Registrant's telephone number, including area code  (419) 636-3141
                                                   ---------------






Check the appropriate box below if the Form 8-K filing is intended to
simultaneously satisfy the filing obligation of the registrant under any of the
following provisions (see General Instruction A.2. below):

[ ] Written communications pursuant to Rule 425 under the Securities Act (17 CFR
230.425)

[ ] Soliciting material pursuant to Rule 14a-12 under the Exchange Act (17 CFR
240.14a-12)

[ ] Pre-commencement communications pursuant to Rule 14d-2(b) under the Exchange
Act (17 CFR 240.14d-2(b))

[ ] Pre-commencement communications pursuant to Rule 13e-4(c) under the Exchange
Act (17 CFR 240.13e-4(c))



ITEM 2.01 COMPLETION OF ACQUISITION OR DISPOSITION OF ASSETS.

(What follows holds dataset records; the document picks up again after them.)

DFT results

Compound; Symmetry; Method; Incompressibility [GPa]
Y2MgBe2Si2O10; P2_1/c, no. 14; r2SCAN meta-GGA; 126
YBi3O6; I-42m; r²SCAN+U; 64
BiCu6Mg4SbO12; P-31m; r²SCAN+rVV10; 126
WIr8Pb; I4/mmm; r2SCAN meta-GGA; 124
Ti3C2Sb; P6_3/mmc, no. 194; r2SCAN meta-GGA; 169
Li9Ir8Al19; P-31m; r2SCAN meta-GGA; 135
ordered PdIn0.75Ga0.25Sb; P-43m, no. 215; r2SCAN meta-GGA; 93
Hf3Ti5Al; P-62c, no. 190; r2SCAN meta-GGA; 109
CsBa2TcO6; P2_1/c, no. 14; r2SCAN meta-GGA; 67
Ce15BiO32; Im-3m, no. 229; r2SCAN meta-GGA; 188
KLiTa4Te3; Cmcm; r2SCAN meta-GGA; 38
CoRuP2; P2_1/m, no. 11; r2SCAN meta-GGA; 208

The Ohio Art Company (the "Company") sold substantially all of the assets of its
Strydel Diversified Products ("Strydel") division to May and Scofield, LLC
("Buyer") pursuant to an Asset Purchase Agreement dated November 29, 2004, as
amended, among Buyer, M&S Ohio Real Estate Holdings, LLC, a Michigan limited
liability company, Strydel and the Company. The sale was completed on April 5,
2005 but is deemed effective as of April 1, 2005. The cash amount of the
purchase price for the sale was $1,978,327.60. The Company agreed to retain
certain liabilities of Strydel incurred prior to the closing of the sale with
certain exceptions.


ITEM 9.01.FINANCIAL STATEMENTS AND EXHIBITS.

(b) Pro Forma Financial Information. The Company will file any pro forma
financial information required by Item 9.01(b) of Form 8-K under the cover of
Form 8-K/A, as required by the SEC, as soon as practicable but in no event later
than 71 days after the date hereof.

(c) THE FOLLOWING EXHIBITS ARE INCLUDED WITH THIS REPORT:

Exhibit 2.1 Purchase Agreement, dated as of November 29, 2004, among Buyer, M&S
Ohio Real Estate Holdings, LLC, a Michigan limited liability company, Strydel
and the Company (Exhibit 2 to the Company's Form 10-Q for the quarter ended
October 31, 2004 is incorporated herein by reference).*

Exhibit 2.2 First Amendment to Purchase Agreement, dated March 30, 2004, by and
among Buyer, M&S Ohio Real Estate Holdings, LLC, a Michigan limited liability
company, Strydel and the Company.*

* Pursuant to Item 601(b) of Regulation S-K, certain Exhibits and Schedules have
been omitted from this Agreement. The registrant will furnish a copy of any
omitted Exhibit and Schedule to the Commission upon request.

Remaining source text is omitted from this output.